■ TASK DESCRIPTION: Below is a block of data; give all of it again word for word.

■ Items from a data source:

-------

Relaxed structures: SiC

Hydrostatic pressure was applied to SiC. The atoms and the lattice relaxed at each pressure.

SiC (F-43m), at 3 GPa, relaxed in PBEsol (VASP):
{"group": "F-43m", "cell": {"a": 4.34}, "sites": [["C", "4a", 0, 0, 0], ["Si", "4c", 0.25, 0.25, 0.25]]}

SiC (F-43m), at 3 GPa, relaxed in PBE (Quantum ESPRESSO):
{"group": "F-43m", "cell": {"a": 4.359}, "sites": [["C", "4a", 0, 0, 0], ["Si", "4c", 0.25, 0.25, 0.25]]}

SiC (F-43m), at 6 GPa, relaxed in PBEsol (VASP):
{"group": "F-43m", "cell": {"a": 4.322}, "sites": [["C", "4a", 0, 0, 0], ["Si", "4c", 0.25, 0.25, 0.25]]}

SiC (F-43m), at 9 GPa, relaxed in PBEsol (VASP):
{"group": "F-43m", "cell": {"a": 4.304}, "sites": [["C", "4a", 0, 0, 0], ["Si", "4c", 0.25, 0.25, 0.25]]}

SiC (F-43m), at 9 GPa, relaxed in PBE (Quantum ESPRESSO):
{"group": "F-43m", "cell": {"a": 4.322}, "sites": [["C", "4a", 0, 0, 0], ["Si", "4c", 0.25, 0.25, 0.25]]}

Relaxed surfaces of MnVCo2 (Fm-3m)

Miller indices refer to the conventional cell with roughly a = 5.7 Å. A slab's termination, or an adsorbate's site, needn't be the most stable one. Unless it was free, the lattice is the bulk crystal's, which may come from another functional.

A (110) slab (12 Co, 6 Mn and 6 V atoms, net moment 30.7 μB), relaxed in r2SCAN:
24
Lattice="4.0645 0 0 0 5.7481 0 0 0 24.7213" pbc="T T F"
Mn 0 0 7.128
V 0 2.874 7.323
Co 2.032 1.473 7.395
Co 2.032 4.275 7.395
V 2.032 0 9.264
Co 0 1.409 9.319
Mn 2.032 2.874 9.33
Co 0 4.339 9.319
V 0 2.874 11.33
Mn 0 0 11.351
Co 2.032 1.438 11.352
Co 2.032 4.31 11.352
V 2.032 0 13.391
Co 0 1.436 13.37
Mn 2.032 2.874 13.37
Co 0 4.312 13.37
Mn 0 0 15.391
Co 2.032 1.465 15.402
Co 2.032 4.283 15.402
V 0 2.874 15.457
Co 0 1.401 17.326
Co 0 4.347 17.326
V 2.032 0 17.398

-------

■ ANSWER BELOW:
Relaxed structures: SiC

Hydrostatic pressure was applied to SiC. The atoms and the lattice relaxed at each pressure.

SiC (F-43m), at 3 GPa, relaxed in PBEsol (VASP):
{"group": "F-43m", "cell": {"a": 4.34}, "sites": [["C", "4a", 0, 0, 0], ["Si", "4c", 0.25, 0.25, 0.25]]}

SiC (F-43m), at 3 GPa, relaxed in PBE (Quantum ESPRESSO):
{"group": "F-43m", "cell": {"a": 4.359}, "sites": [["C", "4a", 0, 0, 0], ["Si", "4c", 0.25, 0.25, 0.25]]}

SiC (F-43m), at 6 GPa, relaxed in PBEsol (VASP):
{"group": "F-43m", "cell": {"a": 4.322}, "sites": [["C", "4a", 0, 0, 0], ["Si", "4c", 0.25, 0.25, 0.25]]}

SiC (F-43m), at 9 GPa, relaxed in PBEsol (VASP):
{"group": "F-43m", "cell": {"a": 4.304}, "sites": [["C", "4a", 0, 0, 0], ["Si", "4c", 0.25, 0.25, 0.25]]}

SiC (F-43m), at 9 GPa, relaxed in PBE (Quantum ESPRESSO):
{"group": "F-43m", "cell": {"a": 4.322}, "sites": [["C", "4a", 0, 0, 0], ["Si", "4c", 0.25, 0.25, 0.25]]}

Relaxed surfaces of MnVCo2 (Fm-3m)

Miller indices refer to the conventional cell with roughly a = 5.7 Å. A slab's termination, or an adsorbate's site, needn't be the most stable one. Unless it was free, the lattice is the bulk crystal's, which may come from another functional.

A (110) slab (12 Co, 6 Mn and 6 V atoms, net moment 30.7 μB), relaxed in r2SCAN:
24
Lattice="4.0645 0 0 0 5.7481 0 0 0 24.7213" pbc="T T F"
Mn 0 0 7.128
V 0 2.874 7.323
Co 2.032 1.473 7.395
Co 2.032 4.275 7.395
V 2.032 0 9.264
Co 0 1.409 9.319
Mn 2.032 2.874 9.33
Co 0 4.339 9.319
V 0 2.874 11.33
Mn 0 0 11.351
Co 2.032 1.438 11.352
Co 2.032 4.31 11.352
V 2.032 0 13.391
Co 0 1.436 13.37
Mn 2.032 2.874 13.37
Co 0 4.312 13.37
Mn 0 0 15.391
Co 2.032 1.465 15.402
Co 2.032 4.283 15.402
V 0 2.874 15.457
Co 0 1.401 17.326
Co 0 4.347 17.326
V 2.032 0 17.398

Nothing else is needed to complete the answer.